As part of a plan to transform the area around the cities of Hong Kong, Macau, and Guangzhou into one giant integrated economic zone, an official Chinese think-tank has reportedly proposed loosening existing border inspections for some internal travelers and providing mainland residents with on-arrival visas.
According to a report from the Southern Metropolis Daily newspaper, the ideas from the China Center for International Economic Exchanges came after March saw Chinese State Council Premier Li Keqiang use a session of the 12th National People’s Congress to recommend the creation of the Guangdong-Hong Kong-Macau Greater Bay Area, which would also include the cities of Shenzhen, Foshan, Dongguan, and Zhuhai.
The Guangdong-Hong Kong-Macau Greater Bay Area, which would moreover consist of the cities of Zhaoqing, Huizhou, Zhongshan, and Jiangmen, is home to in excess of 67.6 million people and recorded a total gross domestic product last year greater than Australia at $1.3 trillion. The think-tank reportedly explained that development in the Guangdong Province region could be further increased if existing restrictions on mainland residents wishing to travel to Macau and Hong Kong were relaxed with local authorities around the Pearl River Delta permitted to issue their own travel visas.

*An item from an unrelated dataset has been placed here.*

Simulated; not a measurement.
{"formula": "CuIn5S8", "space_group": "P-42m", "property": "orbital make-up of the electronic states", "method": {"name": "r²SCAN, with Löwdin's projections of the states", "program": "our DFT code", "known_error": "In our tests on 61 crystals, our DFT code and VASP agreed within 0.05 eV on a centre and 1 point on a share nine times in ten, but another choice of orbitals often changes a share by 10 to 60% of itself, and typically moves a centre by 0.1 eV, or by 0.3 for an early metal's d and 0.7 for a metal's p."}, "notes": ["Our DFT code projects the states on free atoms' orbitals, made orthogonal by Löwdin's method, and our own script averages over energy, so counts and shares are approximate.", "A shell's centre is the mean energy of the middle 80% of its filled states, over all its element's atoms, and its marks are the means around their 10% and 90% points. Its count includes its share of the bonds, so a formally empty shell has one too.", "Energies are from the valence-band top, and states are counted down to −12 eV, or −17 for In 5s, In 5p and S 3p. A shell may have gaps between its marks, so its centre is a mean and needn't be a level. Weight in a distant band can pull a mark far out, and the centre too.", "The shares of the highest filled and the lowest empty state are means over any states that are degenerate with them. Those within 0.3 eV can differ, since a flatter band nearby can outweigh that state.", "The rest of the states lies in shells that aren't named, such as most elements' outer s, or in no orbital, as between the atoms. Most metals' empty p shells aren't projected on, so their neighbours' counts and shares take in part of that weight.", "These states are calculated without spin–orbit coupling, which would split In 5p.", "The remaining notes are on the crystal's structure and ground state.", "r²SCAN puts Cu's and Ag's filled d levels too high, so such a compound's gap is typically 0.6 to 1.1 eV too narrow, and can close."], "values": {"filled_shells": {"Cu 3d": {"electrons_per_atom": 9.7, "centre_eV": -1.09, "lower_mark_eV": -3.0, "upper_mark_eV": -0.1}, "In 5s": {"electrons_per_atom": 1.0, "centre_eV": -6.95, "lower_mark_eV": -13.4, "upper_mark_eV": -4.1}, "In 5p": {"electrons_per_atom": 1.5, "centre_eV": null, "lower_mark_eV": null, "upper_mark_eV": -2.4}, "S 3p": {"electrons_per_atom": 4.7, "centre_eV": -3.22, "lower_mark_eV": -5.8, "upper_mark_eV": -1.4}}, "shares_within_0.3_eV_of_the_valence_band_top_percent": {"Cu 3d": 57, "S 3p": 36, "In 5p": 3, "In 5s": 1, "the rest": 4}, "shares_within_0.3_eV_of_the_conduction_band_bottom_percent": {"In 5s": 42, "S 3p": 32, "Cu 3d": 4, "In 5p": 2, "the rest": 20}, "shares_of_the_highest_filled_state_percent": {"Cu 3d": 51, "S 3p": 46, "In 5s": 1, "the rest": 2}, "shares_of_the_lowest_empty_state_percent": {"In 5s": 45, "S 3p": 28, "Cu 3d": 3, "the rest": 23}}, "structure": {"cell": {"a": 5.606, "c": 11.099}, "sites": [["Cu", "1a", 0, 0, 0], ["In", "1b", 0.5, 0.5, 0.5], ["In", "4m", 0, 0.5, 0.2366], ["S", "4n", 0.2365, 0.2365, 0.3796], ["S", "4n", 0.2488, 0.2488, 0.8915]], "relaxed_in": "r²SCAN", "starting_structure": "a guess, made by putting other elements into another crystal's structure, and relaxing or resizing it with learned potentials"}, "ground_state": {"method": "r²SCAN", "program": "our DFT code", "energy_above_hull_meV_per_atom": 38, "magnetic_order": "none"}, "notes_on_the_results": {"notes": ["Part of In 5p lies far down, among the s bands, which pull its lower mark down to −13.4 eV, and can pull its centre too, which comes out at −6.26 eV, so neither is given as a value.", "The remaining notes are on the crystal's structure and ground state.", "The crystal lies 38 meV per atom above another structure of this formula, one from the Materials Project in space group F-43m."]}, "run_times": {"this_property": ["Our DFT code, r²SCAN single point with density of states (14 atoms, 75 k-points, 500-point k-mesh for the density of states): 24 s on 16 vCPUs (AMD EPYC)."]}}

The newspaper reported that the ideas, which were presented to senior Guangdong Province government officials including governor Ma Xingrui earlier this month, additionally include extending the validity for one-off visas to Macau and Hong Kong and doing away with outbound border inspections across the region.
Wang Fuqiang from the China Center for International Economic Exchanges told the newspaper that a draft plan based on the think-tank’s ideas and prepared by Guangdong Province government officials had already been sent to authorities in Hong Kong and Macau for consultation with a finished proposal due to be submitted to the central government in Beijing by September.
The newspaper reported that the Macao Government Tourism Office recently declared that it expects the total number of tourists traveling to the former Portuguese enclave this year to increase by around 5% and that instituting visa and border regulation changes could potentially boost visitation to the city even higher.
As further evidence, last month saw Macau’s Statistics and Census Service report that first-quarter visitation to the city has risen by 5.6% year-on-year to 7.87 million with travelers from mainland China constituting 67.5% of the total at nearly 5.32 million, which was a swell of some 7.6%.